To keep the areas dry, find the source of the water and fix it. Even if you have to put someone into the compartment close the hatch and run the hose over entire hatch from all angles. Your helper with a flashlight should be able to locate the leak.
All live wells, anchor lockers and storage areas need to be propped open and misted with straight bleach to kill any mildew or funguses that have started.
From now until you start fishing they should stay open to keep funk from growing again. Ropes including dock lines, tow lines and anchor line should be dunked in a bucket of bleach water to kill the nasty things growing on them.
After soaking well, pull them out in the yard or drive way to completely dry before putting them back. Now is the time to replace any frayed, rotted or unsound ropes.
This past fall fishing season you may have heard rattles that weren’t there before. If you can’t locate the rattle, get a screw driver and ensure all hardware screws are tight.
The usually loosen up on the bow rail, rod holders, dash panels and cleats.
If you notice water sneaking into your boat from somewhere unknown, it’s probably one of those loose fasteners and it will have to be resealed with 3M 101 sealant or equivalent.
Once your batteries are charged, if they are not sealed maintenance free pull the little vent caps off wearing gloves a goggles to see if the water level inside is full. If they are, good.
But you may have to add some. Then recharge the ones you added water to. Check to see that every electrical circuit is functioning properly. Bulbs, gauges, blower, horn and radio etc. should be in working order. Also check to see that the motor’s power trim/tilt is functioning. Be sure not to start you engine until all hard freeze threats are gone.
Take a good look at the hull of the boat for any damage.
Below the waterline look for any areas there seeping water (usually brown) pay close attention to areas that surround thru-hulls, transducers, outdrives and shaft penetrations these streaks are bilge water and rainwater that is accumulating in your bilge. Brown streaks can also be seen at any random area on the hull.
Any time you see these signs of water seepage below the waterline while the boat is out of the water. That’s bad. If it’s a small crack in the hull, fiberglass repair is in order. If it is any other thru-hull, it will have to be taken out and resealed. This is important because if water is seeping out while boat is out of the water, much more water seeps in the boat when it is in water.

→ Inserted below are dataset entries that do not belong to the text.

DFT results

Pt3S2Se3Te, 2D sheet / PBEsol / ΔH_f: -0.36 eV atom⁻¹
Ge4Si (C2/m, monoclinic), neutral hydrogen interstitial defect (H_{i}), simulation box of 30 atoms / LDA / displacement d_max of the most displaced host atom: 0.453 Å
NbO8TaV2 (C222, orthorhombic) / vdW-DF-cx / magnetic moment per atom: 0.32 μB per atom
calcium subnitride (Ca2N) (R-3m, rhombohedral), (11-20) face, 5.3 Å thick film / r2SCAN / DOS near E_F (about ±0.2 eV): 0.569 states/eV per atom
Heusler MnNi2Sn (Fm-3m, cubic), (110) face, 8.6 Å thick film / WC / magnetic moment per atom: 1.11 μB per atom
HfN8Zr7 (C2/m, monoclinic) / PET-MAD-S 1.6 (machine-learned potential) / K_0: 208 GPa
NbSi6Ta2 (C222, orthorhombic) / SevenNet-l3i5 (machine-learned potential) (remark: without LO-TO splitting) / highest optical phonon frequency at Γ: 383 cm⁻¹
GeSi3 (P-4m2, tetragonal) / GFN1-xTB (tight binding) (remark: doubtful: the gap is so narrow that the bands may be crossed or inverted) / calculated band gap: 0.14 eV
Cl2NbS2 (C2/m, monoclinic), 2D sheet, thickness 1 layer / LDA (remark: doubtful: it includes the strain energy of another functional's geometry) / ΔH_f: -1.22 eV atom⁻¹
Pb4S3Te (Pm-3m, cubic) / r2SCAN (remark: doubtful: the cell and its end members may not have kept one structure) / enthalpy of mixing ΔH_mix from the Fm-3m end members PbTe and PbS: 75.17 meV per atom
Y4PS3 (Pm-3m) / LDA / mean atomic volume: 20.2 Å³/atom
AlInN3Sc (P3m1, trigonal) / PET-MAD-S 1.6 (machine-learned potential) (remark: without LO-TO splitting) / highest optical phonon frequency at Γ: 714 cm⁻¹
CoPdNi (P3m1), (11-20) surface, 3.9 Å film / revPBE / DOS near E_F (about ±0.2 eV): 1.354 states/eV per atom / spin polarisation in the vicinity of the Fermi level: -74.67 % / largest local magnetic moment (spin contribution): 2.063 Bohr magnetons
rock-salt TiN (Fm-3m) / PBEsol / mean atomic volume: 9.3 Å³/atom [measured: volume = 9.49 Å³/atom (diffraction)]
O5TaV (P21/m, monoclinic), 2D sheet, thickness 1 layer / r2SCAN / EA: 6.82 eV
Al2GeI2, 2D sheet / LDA / DOS near E_F (about ±0.4 eV): 0.239 states/eV per atom
Ge4SSe2Te (Pm) / rev-vdW-DF2 / calculated largest spacing between adjacent energy levels near the Fermi level: 0.516 eV / calculated electronic gap between occupied and empty levels: 0.516 eV
BrCrLiP (P3m1, trigonal) / PBEsol / calculated band gap: 0.45 eV
Mo2NbTaW2 (Amm2, orthorhombic), (010) face, 9.0 Å thick film / PBEsol / surface energy σ: 3.06 J/m²
Ba2CuO3 (Immm) / PBE (remark: doubtful: it includes the strain energy of another functional's geometry) / ΔH_f: -1.94 eV atom⁻¹
La2LuO9Y3 (Cm, monoclinic), neutral lutetium antisite on the yttrium site (Lu_{Y}) (site 3 of 3), simulation box of 30 atoms / HSE06@PBE / calculated largest spacing between adjacent energy levels near the Fermi level: 5.423 eV / calculated electronic gap between occupied and empty levels: 5.423 eV
Pt3Cd (Pm-3m), (111) surface, 9.2 Å film / PBEsol / surface energy σ: 1.46 J/m²
NiSi4Ta3 (Pm, monoclinic), arsenic substituting for silicon (As_{Si}) (next to 2 Ni, 3 Si and 4 Ta), 25% As-doped / PBEsol / DOS near E_F (about ±0.4 eV): 0.471 states/eV per atom
YScInN3 (I4mm) / PBEsol / calculated direct band gap: 0.574 eV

This one requires moderate mechanical skills but will save hundreds of dollars over a dealer doing it.
Checking and replacement of your sacrificial anodes. These are silver colored metals in various shapes and sizes.
They are designed to erode away over the season so your drive system and wiring doesn’t. All you need is the year, make and model of your motor to take to west marine, online or order them through me. They are simple to install you just loosen some screws, pull the old one off and put the new one in its place.
If you have an inboard or an inboard/outboard engine….buy a spare v belt for it. It’s worth its weight in gold. But don’t get it from a marine dealer…save some$$ and write down the numbers off the belt and go to an auto parts store.
And check any fluid levels such as oil, gear oil, power steering fluid and antifreeze if equipped.
Check your bottom paint if you have it and access what needs to be done. Touchup, recoats, or complete sand down. Do some research on some of the new bottom paints..They have come a long way and have ablative formulas that don’t need a full recoat ever year, just light touch up maybe. If you want a safe way to pull the boat off the trailer to make bottom paintings easier or to do some service on your trailer let me know I can help you with that.
Go through all required USCG safety equipment and ensure you have your flares(that are not expired), noise making device- horn, whistle, proper PFD’s for everyone on board, throwable flotation etc.
In closing, try to go over these items this month so when the day comes around you want to hit the water, you won’t have a mad dash to get her ship shape.